**PROBLEM TO WORK ON:** Each line of the data below from the one holding "(001) surface, 5.9" to the one holding "(100) surface, 4.3", inclusive, is to be reproduced exactly; no other line belongs in the answer.

*-*-*

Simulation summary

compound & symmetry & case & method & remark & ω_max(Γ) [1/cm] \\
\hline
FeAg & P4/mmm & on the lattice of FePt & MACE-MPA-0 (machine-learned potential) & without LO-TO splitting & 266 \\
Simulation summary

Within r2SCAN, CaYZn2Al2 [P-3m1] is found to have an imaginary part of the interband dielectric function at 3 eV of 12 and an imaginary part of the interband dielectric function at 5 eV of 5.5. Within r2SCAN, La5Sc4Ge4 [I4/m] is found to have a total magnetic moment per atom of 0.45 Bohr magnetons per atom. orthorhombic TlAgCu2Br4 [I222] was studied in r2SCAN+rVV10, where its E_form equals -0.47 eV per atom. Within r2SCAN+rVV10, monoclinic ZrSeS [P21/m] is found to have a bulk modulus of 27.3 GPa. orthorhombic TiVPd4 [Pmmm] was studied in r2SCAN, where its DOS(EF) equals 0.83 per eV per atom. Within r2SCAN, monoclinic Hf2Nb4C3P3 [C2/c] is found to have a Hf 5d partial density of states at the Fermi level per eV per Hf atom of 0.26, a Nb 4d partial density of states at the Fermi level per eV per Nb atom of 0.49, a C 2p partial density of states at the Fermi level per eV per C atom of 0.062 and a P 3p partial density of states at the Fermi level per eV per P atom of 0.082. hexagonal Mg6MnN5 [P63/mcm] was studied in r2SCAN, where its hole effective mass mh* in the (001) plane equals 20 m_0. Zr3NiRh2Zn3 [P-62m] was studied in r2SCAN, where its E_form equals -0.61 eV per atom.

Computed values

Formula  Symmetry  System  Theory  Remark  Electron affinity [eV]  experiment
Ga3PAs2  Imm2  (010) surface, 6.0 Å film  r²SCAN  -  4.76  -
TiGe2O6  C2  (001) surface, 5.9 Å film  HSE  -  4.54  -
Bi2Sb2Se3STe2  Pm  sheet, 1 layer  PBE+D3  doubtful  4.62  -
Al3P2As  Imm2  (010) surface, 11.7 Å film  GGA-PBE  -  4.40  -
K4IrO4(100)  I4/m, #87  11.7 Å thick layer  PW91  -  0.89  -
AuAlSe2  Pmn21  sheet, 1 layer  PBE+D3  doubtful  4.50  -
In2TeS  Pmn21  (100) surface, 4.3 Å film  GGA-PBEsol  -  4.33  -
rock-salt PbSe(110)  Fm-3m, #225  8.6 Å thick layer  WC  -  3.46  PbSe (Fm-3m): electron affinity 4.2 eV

*-*-*

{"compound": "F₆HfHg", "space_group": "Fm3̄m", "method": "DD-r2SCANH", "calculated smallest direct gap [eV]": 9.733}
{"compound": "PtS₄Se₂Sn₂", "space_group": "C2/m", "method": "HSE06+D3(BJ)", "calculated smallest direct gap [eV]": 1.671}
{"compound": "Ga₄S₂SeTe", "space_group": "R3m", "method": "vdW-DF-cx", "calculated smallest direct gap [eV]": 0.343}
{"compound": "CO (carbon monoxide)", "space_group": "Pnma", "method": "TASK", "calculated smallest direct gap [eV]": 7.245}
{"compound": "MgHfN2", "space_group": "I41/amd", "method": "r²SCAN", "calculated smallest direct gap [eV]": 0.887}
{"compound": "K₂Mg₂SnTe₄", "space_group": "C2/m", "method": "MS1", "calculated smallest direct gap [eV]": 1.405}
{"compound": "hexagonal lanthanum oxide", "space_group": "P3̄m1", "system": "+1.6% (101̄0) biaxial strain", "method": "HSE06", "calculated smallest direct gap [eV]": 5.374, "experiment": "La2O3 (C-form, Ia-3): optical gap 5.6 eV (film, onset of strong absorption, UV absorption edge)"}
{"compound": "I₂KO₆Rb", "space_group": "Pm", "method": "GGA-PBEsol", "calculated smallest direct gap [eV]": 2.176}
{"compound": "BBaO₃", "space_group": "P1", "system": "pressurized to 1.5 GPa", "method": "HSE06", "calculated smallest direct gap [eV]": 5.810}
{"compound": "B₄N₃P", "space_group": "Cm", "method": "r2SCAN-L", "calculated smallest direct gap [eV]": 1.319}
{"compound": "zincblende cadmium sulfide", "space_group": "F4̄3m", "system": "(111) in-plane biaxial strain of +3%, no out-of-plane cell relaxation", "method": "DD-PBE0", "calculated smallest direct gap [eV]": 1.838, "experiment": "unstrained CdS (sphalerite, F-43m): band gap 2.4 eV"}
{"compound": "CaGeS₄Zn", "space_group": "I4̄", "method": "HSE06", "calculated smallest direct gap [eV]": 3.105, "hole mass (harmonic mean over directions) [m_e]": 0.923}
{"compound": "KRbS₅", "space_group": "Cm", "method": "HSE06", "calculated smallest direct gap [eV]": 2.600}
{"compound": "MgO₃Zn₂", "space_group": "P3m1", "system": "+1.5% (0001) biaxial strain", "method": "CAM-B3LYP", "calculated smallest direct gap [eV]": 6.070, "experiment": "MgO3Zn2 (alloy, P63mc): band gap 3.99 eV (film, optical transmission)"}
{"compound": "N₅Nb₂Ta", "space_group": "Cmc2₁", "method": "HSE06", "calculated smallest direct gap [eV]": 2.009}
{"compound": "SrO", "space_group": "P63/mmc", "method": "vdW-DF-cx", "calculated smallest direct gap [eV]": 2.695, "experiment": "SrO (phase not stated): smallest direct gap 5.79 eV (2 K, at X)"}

*-*-*

**PROBLEM SOLUTION:**
TiGe2O6  C2  (001) surface, 5.9 Å film  HSE  -  4.54  -
Bi2Sb2Se3STe2  Pm  sheet, 1 layer  PBE+D3  doubtful  4.62  -
Al3P2As  Imm2  (010) surface, 11.7 Å film  GGA-PBE  -  4.40  -
K4IrO4(100)  I4/m, #87  11.7 Å thick layer  PW91  -  0.89  -
AuAlSe2  Pmn21  sheet, 1 layer  PBE+D3  doubtful  4.50  -
In2TeS  Pmn21  (100) surface, 4.3 Å film  GGA-PBEsol  -  4.33  -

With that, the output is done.